Eight years ago, yesterday, I launched this blog with a post entitled “Count the days.” At the time, I was already four years deep into my project, one month out from moving from San Francisco to Chicago, so I decided that it was about time I started documenting the journey. Well, sort of.
From the very beginning, my blog posts had a schizophrenic inconsistency, covering a whole litany of topics and themes (my second post, published the same day as my first, was a poem I’d written about two girls merged into one composite character). Truly, it was a blog in the most tedious, cliché sense of the word. Good thing it’s gotten so much better since then, right?
One Month
Last days are never as profound as they appear on TV. People don’t confess their love in airports or spend one final day doing all the things they always dreamed of doing but never did. Goodbye parties, of which I’ve had my fair share, have become increasingly subdued over the years, especially as the thought of waking up hungover before a flight has grown unappealing. I’d rather show up to the airport well rested.
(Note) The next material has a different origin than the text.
First-principles data

r²SCAN gives Mn3Ni4Ga (I4/mmm) a single-crystal elastic constant C11 of 261 GPa, a single-crystal elastic constant C12 of 45.7 GPa, a single-crystal elastic constant C13 of 155 GPa, a single-crystal elastic constant C33 of 198 GPa, a single-crystal elastic constant C44 of 126 GPa and a single-crystal elastic constant C66 of 71.0 GPa. r2SCAN+rVV10 predicts that MgInBr3 (Pnma) has a single-crystal elastic constant C44 of 12.1 GPa, a single-crystal elastic constant C55 of 12.3 GPa and a single-crystal elastic constant C66 of 18.3 GPa. r²SCAN predicts that Ni3Pt2Ga2 (C2/m) has a single-crystal elastic constant C46 of 0.5 GPa. r²SCAN gives PtGeO4 (P2/m) a single-crystal elastic constant C46 of 68.2 GPa. r²SCAN predicts that SrMg3Ga (P21/m) has a single-crystal elastic constant C46 of -1.2 GPa. r2SCAN+rVV10 predicts that Na2S·5H2O (Cmcm) has a single-crystal elastic constant C11 of 54.4 GPa, a single-crystal elastic constant C12 of 22.4 GPa, a single-crystal elastic constant C13 of 23.2 GPa, a single-crystal elastic constant C22 of 47.1 GPa, a single-crystal elastic constant C23 of 16.6 GPa and a single-crystal elastic constant C33 of 59.1 GPa. r2SCAN+U predicts that Fe3OF5 (Cmmm) has a single-crystal elastic constant C11 of 202 GPa, a single-crystal elastic constant C12 of 39.1 GPa, a single-crystal elastic constant C13 of 106 GPa, a single-crystal elastic constant C22 of 237 GPa, a single-crystal elastic constant C23 of 93.4 GPa and a single-crystal elastic constant C33 of 194 GPa. r²SCAN predicts that TiCoNiIr (Pmmm) has a single-crystal elastic constant C11 of 308 GPa, a single-crystal elastic constant C12 of 186 GPa, a single-crystal elastic constant C13 of 159 GPa, a single-crystal elastic constant C22 of 358 GPa, a single-crystal elastic constant C23 of 175 GPa and a single-crystal elastic constant C33 of 330 GPa. r²SCAN gives DyMg2Cu9 (P63/mmc) a single-crystal elastic constant C11 of 179 GPa, a single-crystal elastic constant C12 of 82.9 GPa, a single-crystal elastic constant C13 of 76.9 GPa, a single-crystal elastic constant C33 of 192 GPa and a single-crystal elastic constant C44 of 42.7 GPa. r²SCAN gives Y3Zn7Ga4 (C2/m) a single-crystal elastic constant C46 of -7.9 GPa. r²SCAN predicts that SrV2O6 (C2/c) has a single-crystal elastic constant C11 of 50.3 GPa, a single-crystal elastic constant C12 of 33.4 GPa, a single-crystal elastic constant C13 of 16.5 GPa, a single-crystal elastic constant C22 of 38.3 GPa, a single-crystal elastic constant C23 of 8.5 GPa and a single-crystal elastic constant C33 of 68.9 GPa. r²SCAN gives ZnH4C4O4 (C2) a single-crystal elastic constant C46 of 1.1 GPa. r²SCAN gives Bi2Pd3O8 (C2/m) a single-crystal elastic constant C11 of 165 GPa, a single-crystal elastic constant C12 of 93.1 GPa, a single-crystal elastic constant C13 of 117 GPa, a single-crystal elastic constant C22 of 213 GPa, a single-crystal elastic constant C23 of 102 GPa and a single-crystal elastic constant C33 of 229 GPa. r²SCAN predicts that Sc2Cu3Zn (P63/mmc) has a single-crystal elastic constant C11 of 181 GPa, a single-crystal elastic constant C12 of 72.4 GPa, a single-crystal elastic constant C13 of 72.1 GPa, a single-crystal elastic constant C33 of 198 GPa and a single-crystal elastic constant C44 of 38.7 GPa. r²SCAN gives Ba8CuSi16 (Pm) a single-crystal elastic constant C44 of 19.6 GPa, a single-crystal elastic constant C55 of 25.0 GPa, a single-crystal elastic constant C66 of 22.8 GPa, a single-crystal elastic constant C15 of 1.6 GPa, a single-crystal elastic constant C25 of 0.5 GPa and a single-crystal elastic constant C35 of 2.9 GPa. r²SCAN predicts that EuNi12B6 (R-3m) has a single-crystal elastic constant C11 of 336 GPa, a single-crystal elastic constant C12 of 128 GPa, a single-crystal elastic constant C13 of 122 GPa, a single-crystal elastic constant C33 of 332 GPa, a single-crystal elastic constant C44 of 109 GPa and a single-crystal elastic constant C14 of -15.3 GPa.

People leave; life goes on.
Some years back, I began a tradition, one of many small affectations-turned-habits I’ve picked up over the years in an attempt to create a faint sense of constancy and purpose in my otherwise pointless life: On the night before I leave a city, I go to a bar by myself, a joint I’ve never been, usually in a neighborhood I hadn’t gotten around to exploring. I sit down, have a few drinks, maybe chat with someone, maybe not. Then, after an hour or so, I pay my bill and leave. No grand affair.
I could justify the tradition with some post factum literary explanation: it signifies how I came to the city alone and will leave alone; it reminds me that no matter how long I spend somewhere, there will always be somewhere I haven’t explored; it’s preparation for my reemergence into solitude.
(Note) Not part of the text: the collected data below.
DFT results

Task: estimate the DFT (PBE) result for Ag3V(111) surface (space group Pm-3m, No. 221) (9.5 Å film).
Answer: γ_surf 0.9 J/m²

Task: estimate the DFT-LDA result for a free-standing 2D crystal of α-stannous oxide (1 layer).
Answer: IP 5.5 eV
Experimentally, SnO (P4/nmm) has an ionisation energy of 4.65 eV (film, p-type, measured in air, photoelectron spectroscopy in air).

Q: What does r2SCAN meta-GGA give for a neutral Al-on-Ta antisite in TiTa2NbAl12 (space group Pmmm) (32-atom cell)?
A: The mean outward NN displacement Δr around the defect is 0.020 Å and the maximum host-atom displacement is 0.040 Å.

Task: estimate the DFT (PBEsol) result for Ni2RuSi6 (space group Immm, No. 71).
Answer: mean density of states in a window of roughly ±0.2 eV centred on EF 0.239 states/eV per atom

Task: estimate the DFT (PBEsol) result for ZnCuNi2 (space group Fm-3m, No. 225) (remark: doubtful: it includes the strain energy of another functional's geometry).
Answer: formation energy from the elements -0.1 eV/atom

Task: estimate the DFT (PBEsol) result for a slab model of the (001) surface of Fe3Mn2 (about 13 Å thick ({310} on the underlying cubic axes), with Ti for the outermost Mn) (remark: doubtful).
Answer: mean density of states in a window of roughly ±0.2 eV centred on EF 1.114 states/eV per atom, spin polarization around the Fermi energy 31.61 % and highest spin magnetic moment among all atomic sites 2.123 Bohr magnetons

Q: What does PET-OMat-S (machine-learned potential) give for the (111) surface of NbCd3 (space group Pm-3m) (9.8 Å film)?
A: The γ_surf is 1.2 J/m².

Q: What does AM05 give for WP2 (space group Cmc21)?
A: The mean density of states in a window of roughly ±0.2 eV centred on EF is 0.181 states/eV per atom.

Q: What does DFT-LDA give for Mg2AlIn (space group P2/m)?
A: The mean density of states in a window of roughly ±0.4 eV centred on EF is 0.389 states/eV per atom.

Q: What does DFT (PBEsol) give for phosphorus substituting for tellurium (P_Te) (next to 3 Cd and 1 Mg) in Cd5MgSe3Te3 (space group P3m1, No. 156) (1 in 9)?
A: The unit cell dimension a is 4.395 Å, the cell length c is 21.76 Å, the avg. dopant–NN distance (4 neighbors) is 2.483 Å and the per-atom volume change ΔV/V0 is -2.073 %.

Q: What does DFT (PBEsol) give for Al10WTa (space group P312, No. 149) (remark: doubtful)?
A: The mean density of states in a window of roughly ±0.4 eV centred on EF is 0.283 states/eV per atom.

Q: What does r2SCAN meta-GGA give for LiHg3(0001) surface (space group P6_3/mmc, No. 194) (12.0 Å film) (remark: doubtful)?
A: The mean density of states in a window of roughly ±0.2 eV centred on EF is 0.407 states/eV per atom.

Task: estimate the r2SCAN meta-GGA result for AlGaInAs3(010) surface (space group Imm2, No. 44) (4.1 Å film).
Answer: calculated minimum direct energy gap 1.708 eV

Task: estimate the DFT (PBE) result for dimanganese phosphide (space group P-62m, No. 189).
Answer: mean density of states in a window of roughly ±0.4 eV centred on EF 0.859 states/eV per atom, spin polarization around the Fermi energy 27.40 % and highest spin magnetic moment among all atomic sites 2.606 Bohr magnetons
As measured, Mn2P (P-62m) has an ordered moment of 1.68 μB (hexagonal, for Mn, 4.2 K, Mn II site).

Q: What does vdW-DF give for a free-standing 2D crystal of palladium thiophosphate (space group P-3m1, No. 164) (2 layers)?
A: The calculated band gap is 1.6 eV.
In experiments on Pd3P2S8 (P-3m1), the optical gap is 2.57 eV (nanostructure, 2 layers, UV-Vis absorption onset).

Q: What does DFT (PBEsol) give for Cd2AsCl(11-20) surface (space group P3m1, No. 156) (8.9 Å film)?
A: The calculated minimum direct energy gap is 0.694 eV.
Simulation summary

[rMS-RPBEl] ordered Ga₀.₈Al₀.₂Sb₀.₈As₀.₂ [#44]: atomic volume = 28 Å3/atom
[PBEsol] Ac4Se3STe2 [Cm]: atomic volume = 34 Å3/atom
[MACE-MPA-0+D3(BJ) (machine-learned potential)] hafnium platinum oxide HfPt₂O₆ [#162]: atomic volume = 12 Å3/atom
[PBEsol] Rb₂MnCl₄Br₂ [#139]: atomic volume = 28 Å3/atom
[PET-OMat-S (machine-learned potential)] InGeGaTe3 [I4mm], -1% biaxial strain in the (100) plane: atomic volume = 28 Å3/atom
[rVV10] yttrium scandium aluminum nitride YScAl₂N₄ [#123]: atomic volume = 11 Å3/atom
[BLYP] CaLaIrZn intermetallic [#38]: atomic volume = 26 Å3/atom
[HSE06+D3] AuC2N3 [Cmcm], +1.2% biaxial strain in the (001) plane: atomic volume = 16 Å3/atom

DFT results

SevenNet-l3i5 (machine-learned potential) run on Hf2TiVO8 (hafnium titanium vanadium oxide) [Pmmm] finished: mean atomic volume = 11.6 Å^3/atom
PET-OMat-S (machine-learned potential) run on Ba4Sn2Sb5 (barium tin antimonide) [P2/m] finished: compression modulus = 32 GPa
PBEsol run on SrSnZr2O6 (strontium tin zirconium oxide) [R3], at 8 gigapascals finished: mean atomic volume = 13.3 Å^3/atom
r²SCAN+D4+SOC run on Rn [Fm-3m] finished: mean atomic volume = 66.3 Å^3/atom
BLYP run on Pt5Ni4 intermetallic [C2/m] finished: density of states within about 0.2 eV of the Fermi energy = 1.543 states/eV per atom, near-EF spin polarization = -45.93 %, largest local spin magnetic moment μ_spin = 0.703 μB
LDA run on C2H10BN [P21/c], at 3 GPa (remark: doubtful) finished: electron band mass = 0.77 m_0
EAM (force field) run on CoNiFeCu intermetallic [Pmm2], -1.5% (001) biaxial strain finished: strain energy per atom = 3.876 meV atom⁻¹, avg. in-plane stress (+ = tension) = -3.680 GPa
HSE06 run on ScAl2BN4 [P2/m] finished: computed direct gap Eg,dir = 3.049 eV
r²SCAN+rVV10 run on WSn2S6 (tungsten tin sulfide) [R-3] finished: mean atomic volume = 22.1 Å^3/atom
r²SCAN run on ordered NiMo0.75W0.25O4 [C2] finished: lattice parameter a = 9.148 Å, lattice parameter b = 11.33 Å, lattice parameter c = 6.653 Å, volumetric mass density = 6.318 g/cm3, average nearest-neighbor distance = 1.869 Å, interaxial angle β in the conventional cell = 132.8 °
HSE06 run on Ti3HfO (titanium hafnium oxide) [Pm-3m] finished: density of states within about 0.2 eV of the Fermi energy = 0.473 states/eV per atom, shear modulus (VRH average) = 87.75 GPa, VRH Young's modulus = 221.2 GPa, elastic tensor component C11 = 229.4 GPa, elastic tensor component C12 = 115.8 GPa, elastic tensor component C44 = 117.4 GPa
HISS run on RbKMoCl4Br2 [C2], under uniaxial strain of +1.2% in the [001] direction finished: magnetic moment per atom = 0.22 μB per atom
r²SCAN run on Ge3AsO4F3 [R3], at 2 gigapascals finished: mean atomic volume = 15.2 Å^3/atom
SOGGA run on trirutile-type Li2TiF6, at 6 gigapascals finished: mean high-frequency relative permittivity = 2.599, zero-frequency electronic refractive index (directional average) = 1.612, birefringence n∥ − n⊥ relative to the optic axis = 0.026
HSE06 run on Ag3GeF7 [R3m], under uniaxial strain of -3% in the [11-20] direction finished: computed direct gap Eg,dir = 2.694 eV
r²SCAN run on Pb2STe [R-3m] finished: volumetric mass density = 7.808 g/cm3, average nearest-neighbor distance = 3.076 Å, lattice parameter a = 4.423 Å, lattice parameter c = 21.62 Å, minimum pair distance r_min around Pb sites = 3.023 Å
HSE06 run on MnFe7 intermetallic [Im-3m] finished: magnetic moment per atom = 2.98 μB per atom
mBJ run on BeP2 (beryllium phosphide) [P21/c], at 5 gigapascals finished: computed electronic band gap = 1.64 eV
HSE06 run on In2AlPSb2 [F222] finished: density of states within about 0.2 eV of the Fermi energy = 0.321 states/eV per atom
PET-MAD-S 1.6+D3(BJ) (machine-learned potential) run on C7H3BrN4 [P21], at 1.5 gigapascals finished: mean atomic volume = 11.4 Å^3/atom
PBEsol run on Ge5S6 [C2/m] finished: mean distance between the germanium site and the 6 closest atoms = 2.591 Å
PBEsol run on PtZr3S6Se2 [R-3m] finished: lowest q = 0 optical phonon frequency ν_opt (minus sign if imaginary) = -121.2 cm-1
PBEsol run on Al4As3Sb [I-42m] finished: threshold energy for strong absorption (10 per micrometer) = 2.313 eV, R at 589 nm = 36.84 %, refractive index at 589 nm = 4.075, optical extinction coefficient at a wavelength of 589 nm = 0.230, refractive index at 193 nm = 1.014, optical extinction coefficient at a wavelength of 193 nm = 2.467
PBEsol run on UNCl [P4/nmm], under uniaxial strain of +2% in the [001] direction finished: magnetic moment per atom = 0.67 μB per atom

Calculated properties

Within DD-RSH-CAM, a Ga-for-Zr substitution in HZO (HfZrO₄) (P2₁, monoclinic) (an ordered alloy) (remark: this charge state isn't settled) is found to have a distance from the Ga atom to its nearest neighbour, O (charge +1) of 1.87 Å, a displacement of the Ga atom from the lattice site (charge +1) of 0.40 Å, a distance from the Ga atom to its nearest neighbour, O (charge -1) of 1.96 Å, a displacement of the Ga atom from the lattice site (charge -1) of 0.20 Å, a distance from the Ga atom to its nearest neighbour, O (charge -3) of 2.14 Å and a displacement of the Ga atom from the lattice site (charge -3) of 0.16 Å. A Ga-for-Ti substitution in tetragonal BTO was studied in r2SCAN (remark: the perfect host is probably unstable at 0 K), where its distance from the Ga atom to its nearest neighbour, O (charge +1) equals 1.86 Å, its displacement of the Ga atom from the lattice site (charge +1) equals 0.46 Å, its distance from the Ga atom to its nearest neighbour, O (charge 0) equals 1.99 Å, its displacement of the Ga atom from the lattice site (charge 0) equals 0.18 Å, its distance from the Ga atom to its nearest neighbour, O (charge -1) equals 2.00 Å and its displacement of the Ga atom from the lattice site (charge -1) equals 0.03 Å.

With GGA-PBEsol, we obtain for orthorhombic ordered SrLaSb<sub>0.75</sub>As<sub>0.25</sub> (Amm2) a heat of formation of -0.9 eV/atom.

Calculations on rhombohedral LiSc<sub>2</sub>NbO<sub>6</sub> (R3) with MS2 (remark: doubtful: it includes the strain energy of another functional's geometry) yield a heat of formation of -3.1 eV/atom.

Calculations on trigonal Hg<sub>2</sub>CdTe<sub>3</sub> (P-3m1) with BEEF-vdW yield a heat of formation of 0.0 eV/atom.

Calculations on cubic InCr<sub>4</sub>NiSe<sub>8</sub> (F-43m) with optB88-vdW (remark: doubtful: it includes the strain energy of another functional's geometry) yield a heat of formation of -0.5 eV/atom.

Calculations on rhombohedral In<sub>2</sub>Al<sub>5</sub>As<sub>6</sub>Sb (R3m) with WC (remark: doubtful: it includes the strain energy of another functional's geometry) yield a heat of formation of -0.3 eV/atom.

With vdW-DF-cx, we obtain for cubic Cr<sub>6</sub>AlP (Pm-3) a heat of formation of -0.2 eV/atom.

Calculations on Ca2MgHgAs4 (I-4m2) with PET-MAD-S 1.6 (machine-learned potential) yield a heat of formation of -0.7 eV/atom.

With GGA-PBEsol, we obtain for rhombohedral Sn<sub>3</sub>CuAg<sub>2</sub> (R-3c) a heat of formation of 0.0 eV/atom.

Calculations on potassium hexafluorobismuthate (R-3, #148) with GGA-PBEsol yield a heat of formation of -2.2 eV/atom.

With OFR2, we obtain for orthorhombic V<sub>2</sub>NiAl<sub>2</sub>B<sub>2</sub> (Cmmm) (remark: doubtful: it includes the strain energy of another functional's geometry) a heat of formation of -0.6 eV/atom.

With r²SCAN, we obtain for SrPb2As2 (P-3m1) a heat of formation of -0.5 eV/atom.

Calculations on Al8P5As3 (Amm2) (Amm2 order with 38% unlike pairs) with LDA (remark: doubtful: it includes the strain energy of another functional's geometry) yield a heat of formation of -0.5 eV/atom.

The real explanation is so much simpler than all that: I’m tired. A lot of work goes into making a move, and a great deal of energy is expended in the gauntlet of goodbyes. I’m grateful for a chance to see people before I take off, but it takes a toll. Holing up someplace where no one knows me or cares if I sit in absolute silence is restful. It’s my Irish Goodbye to the whole city.
Tenth
I will miss New York City, both a final city and a first. It has been my home for longer than all but my birthplace, and its inexorable glow has been my guiding light for as long as I’ve held dreams for the future. From the moment I set foot in Brooklyn, this city has tested and resisted me.
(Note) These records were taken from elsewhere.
First-principles data

## α-cristobalite SiO2(101) with 4.9 single silanols per nm², C atom (in a molecule with no bond to the surface; bonded to 2 H, N and C; one of 4 alike) of intact adsorbed Hf(NEtMe)4, coverage 0.61 per nm²
HSE06 ΔSCF on r²SCAN+rVV10 geometries results
remark: its lab check passed, but had no case like this; at best metastable, as a reacted form is lower
binding energy Eb of the carbon 1s level with respect to the vacuum level of the surface without adsorbates (calibrated to one measured line): 290.94 eV

## clean α-Al2O3(0001), C atom (in C2H6FSi; bonded to 3 H and Si; one of 2 alike) of reacted SiMe3F (split into C2H6FSi (on Al and O) and CH3 (on Al)), 0.73 nm⁻² coverage
r²SCAN ΔSCF on r²SCAN+rVV10 geometries results
remark: its lab check passed, but had no case like this; other products may be lower
binding energy Eb of the carbon 1s level with respect to the vacuum level of the surface without adsorbates (calibrated to one measured line): 289.53 eV

## Ru(0001), with a full layer of H in fcc hollows, C atom (in C9H24NO3Si, which has no bond to the surface; bonded to 2 H, C and Si) of reacted (3-aminopropyl)triethoxysilane (turned into C9H24NO3Si (with H from the slab, with no bond to the surface)), coverage 0.63 per nm²
PBEsol ΔSCF on r²SCAN+rVV10 geometries results
remark: its lab check passed, but had no case like this; other products may be lower; the hole is probably overscreened in this small cell
binding energy Eb of the carbon 1s level with respect to the Fermi energy after calibration to one experimental line: 285.02 eV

DFT results

1. tetragonal AuBr (gold monobromide) (P42/ncm): PBE+D3 average volume per atom 26.3 Å3/atom [expt.: volume = 28.02 Å³/atom (diffraction)]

Computed values

formula & space group & case & functional & computed smallest direct gap [eV] & measured \\
\hline
F4La2S2Sr(100) surface & I4/mmm & t_film = 8.0 Å & DFT (r2SCAN) & 2.966 & - \\
CdNa2O4Ti & I-4 & - & GW (G₀W₀@r2SCAN) & 5.030 & - \\
Ba2O7V2(110) surface & C2/m & t_film = 6.2 Å & hybrid DFT (HSE06) & 4.959 & bulk Ba2O7V2 (P-1): band gap 3.09 eV (powder, UV-visible absorption edge) \\
Fr2Se(110) surface & Fm-3m & t_film = 11.9 Å & DFT-PBEsol & 1.306 & - \\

The very first time I found myself running late here, I had a quintessential New York experience: Without explanation, the train I was on shut down and held in the station. After waiting nearly ten minutes in confusion, a man came rushing past the car, not an MTA employee, just a fellow passenger, and bluntly informed the lot of us that there had been a shooting in the next station. A typical welcome, I suppose.
No wonder I love this town, I’ve always been a sucker for a lady who plays hard to get.
I don’t mean to imply life here is always a challenge. There are great pleasures to be had in this city, both cultural and personal. From a sunset rock concert in Central Park to a vibrant, surreal burlesque/musical/fashion show in an unmarked theater in Bushwick, the city has indulged my cravings for new. I’m a boring person in a city that expels boredom.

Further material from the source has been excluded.